EXERCISE INSTRUCTIONS -> According to the text on PURPA and power purchase agreements, what is the maximum size of a qualifying facility whose primary energy source is biomass, waste, renewable resources, or geothermal?

Top of TEXT

Understanding Today's PURPA Before Negotiating a Power Purchase Agreement

After many years of waning significance, the Public Utility Regulatory Policies Act of 1978 ("PURPA") has reignited as a useful tool for renewable energy and cogeneration project developers. Before negotiating a power purchase agreement of any type, developers, lenders, and investors should consider and understand their rights under PURPA, both to identify attractive opportunities, but also to avoid inadvertently waiving rights they may have under PURPA that may provide useful leverage.

As originally implemented, PURPA permitted a qualifying facility ("QF") to sell its output to an electric utility at the utility's "avoided cost." During the 1980s, when many utilities were forecasting high rates for decades to come, developers were able to obtain power purchase agreements ("PPAs") under PURPA with advantageous rates. In the 1990s, however, wholesale electricity price forecasts dropped, competitive power markets began to form, and PURPA PPAs at avoided cost rates became less favorable. In many regions, that trend continued. Recently, however, circumstances have changed. Dropping project development costs for solar and wind projects, and low natural gas prices ideal for cogeneration development, have made PURPA PPAs, at least in some states, profitable for QF developers.

Although many utility-scale solar and wind projects obtain PPAs without direct help from PURPA, such as through utilities complying with state-mandated renewable portfolio standard ("RPS") programs, PURPA still serves as a useful tool. It can create an opportunity to obtain a financeable PPA in some states where no other options exist. Even in states with additional PPA options, a QF developer can sometimes rely on its PURPA rights to negotiate better PPA terms and conditions, and provide additional options to consider. Therefore, it is important for the parties involved with a QF to understand their PURPA rights before executing any type of PPA. Understanding these rights can be particularly complex, due in part to PURPA's status as a federal statute that divides implementation between the Federal Energy Regulatory Commission (FERC) and (for regulated utilities) state utility commissions.

This article identifies and briefly analyzes some of the key issues under PURPA to keep in mind before pursuing a particular project or executing a PPA.

Who is Entitled to Sell Output Pursuant to PURPA?

Only a QF can utilize PURPA. QFs fall under two broad categories: (1) cogeneration facilities (with no size limit) and (2) facilities that are 80 MW or less in which the primary energy source is biomass, waste, renewable resources, or geothermal.[1]

Who Must Purchase a QF's Output?

Bottom of TEXT
Top of AVAILABLE DATA

Simulation summary

| formula | symmetry | method | result |
|---|---|---|---|
| Zr₂PS | R3m | G0W0@r²SCAN | G0W0 electron lifetime at 2 eV 4.9 fs; inelastic mean free path of electrons at 2 eV from one-shot GW 2.0 nm; inelastic mean free path of electrons at 5 eV from one-shot GW 0.6 nm; G0W0 hole lifetime at 2 eV 4.3 fs; hot-hole inelastic mean free path λh at 2 eV from one-shot GW 2.1 nm |
| Mo₃Zn₂N(1 1 1) slab | P4₁32 | DFT-r2SCAN | surface energy per unit area 2.3 J/m2 |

Bottom of AVAILABLE DATA

TASK RESPONSE -> 80 MW